▸ **INSTRUCTIONS FOR THE TASK**: Give back exactly the lines of the material below, starting with the line with "LiOsF6 (space group" and going on through the line with "TlNiGaF6 (space group".

== RECORDED DATA

DFT results

VGaO3 (space group Cmcm), (010) facet, 18.1 Å slab by DFT (r2SCAN) (remark: not the ground state) → maximum site-projected spin moment 1.723 μ_B
LaFe4Cu3O12 (space group Im-3) by hybrid DFT (HSE06) (remark: doubtful) → maximum site-projected spin moment 3.847 μ_B; vs lab value: ordered moment 4 μB (for Fe, 50 K, neutron powder diffraction)
Ba3ScTi2O9 (space group P-3m1) by hybrid DFT (HSE06) → maximum site-projected spin moment 0.215 μ_B
Ca2LaFeO6 (space group R-3) by r²SCAN+rVV10 (remark: not the ground state) → maximum site-projected spin moment 2.553 μ_B
U2O2Cl5 (space group Cmmm) by PBEsol+U → maximum site-projected spin moment 1.578 μ_B
V2Sn2S5Se3 (space group Cm) by HSE06+D3(BJ) (remark: doubtful: the cells may be in different spin or electronic states, so their differences needn't come from the stated change) → maximum site-projected spin moment 1.700 μ_B
Y2Fe3Si (space group P63/mmc), (10-10) facet, 8.8 Å slab by DFT-PBEsol (remark: doubtful: the result may have an error that comes from the set-up or the analysis) → maximum site-projected spin moment 2.073 μ_B
LiOsF6 (space group R-3), (10-10) facet, 4.6 Å slab by WC → maximum site-projected spin moment 2.069 μ_B
CuSeO4 (space group Pnma) by hybrid DFT (HSE06) → maximum site-projected spin moment 0.801 μ_B; vs lab value: ordered moment 0.9 μB (for Cu, 7.2 K)
VMn3Te8, sheet by r²SCAN+rVV10 → maximum site-projected spin moment 3.640 μ_B
TlNiGaF6 (space group P312) by r²SCAN+rVV10 → maximum site-projected spin moment 1.760 μ_B
LiLa2FeO6 (space group R-3) by BLYP (remark: not the ground state) → maximum site-projected spin moment 2.345 μ_B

====

▸ **RESULT OF THE TASK**:
LiOsF6 (space group R-3), (10-10) facet, 4.6 Å slab by WC → maximum site-projected spin moment 2.069 μ_B
CuSeO4 (space group Pnma) by hybrid DFT (HSE06) → maximum site-projected spin moment 0.801 μ_B; vs lab value: ordered moment 0.9 μB (for Cu, 7.2 K)
VMn3Te8, sheet by r²SCAN+rVV10 → maximum site-projected spin moment 3.640 μ_B
TlNiGaF6 (space group P312) by r²SCAN+rVV10 → maximum site-projected spin moment 1.760 μ_B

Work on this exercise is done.